U.S. Committee for Refugees World Refugee Survey 2002 - Mali
|Publisher||United States Committee for Refugees and Immigrants|
|Publication Date||10 June 2002|
|Cite as||United States Committee for Refugees and Immigrants, U.S. Committee for Refugees World Refugee Survey 2002 - Mali , 10 June 2002, available at: http://www.refworld.org/docid/3d04c1361.html [accessed 10 July 2014]|
Mali hosted approximately 9,000 refugees and asylum seekers at the end of 2001, including about 5,000 from Mauritania, 2,000 from Sierra Leone, and 2,000 from various other countries.
About 3,000 Malians applied for asylum in Europe during the year. About 4,000 Malians continued to live in Mauritania in refugee-like circumstances.
Refugees from Mauritania
About 5,000 refugees lived in southwestern Mali's Kayes region, near the Mauritanian border, during the year. Some estimates placed the number of refugees as high as 10,000. Most of the Mauritanians were ethnic Peuhls whose traditional livelihood as herders led them to migrate back and forth across the border. Mauritanian officials expelled thousands of Peuhls in 1989-90 and barred those in Mali from returning to Mauritania.
The UN High Commissioner for Refugees (UNHCR) completed its assistance program for Mauritanian refugees in 1999. Most of the refugees were locally integrated and unlikely to return to Mauritania.
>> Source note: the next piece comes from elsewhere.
Simulation summary

We ran HSE06 hybrid DFT on a C vacancy near the interface of SiO2 on 4H-SiC(1-100) (4H-SiC side of interface 1, depth 5.6 Å, site with 4 Si neighbors) (remark: one site in one model) and found that its net spin moment, q = 0 is 0.00 Bohr magnetons and its nearest Si–Si spacing across the vacancy for q = 0 is 2.62 Å.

Several thousand refugees from various African countries resided in urban areas of Mali. Mostly Sierra Leonean and Liberian, a majority of the urban refugees received health care and education benefits from UNHCR. Budget constraints forced UNHCR to curtail small loans to refugees who were attempting to start their own businesses. UNHCR has closed its office in Mali; UNHCR staff in neighboring Senegal monitored Mali's refugee situation during 2001.
Reintegration of Malian Refugees
Some 120,000 Malian refugees repatriated during 1995-97 after an armed insurgency in the country's remote northern region ended.
Returnee reintegration has been hampered by extreme poverty in northern Mali and refugees' cultural transition from a traditional nomadic lifestyle to a sedentary existence. Banditry and kidnappings have reportedly increased in northern Mali in recent years. Former rebels temporarily held ten government soldiers hostage in February 2001 to demand greater economic development in returnee areas.
A report by the UN secretary general in April 2001 echoed earlier warnings by humanitarian aid workers that the lack of services in northern Mali could create dissatisfaction among returnees that might trigger new violence. The UN's report observed that "concerns remain regarding the possible resurgence of security threats in ... northern Mali ... mainly because of the unresolved problems of reintegration and development."
Malian authorities established a special agency in April to coordinate development efforts in the north.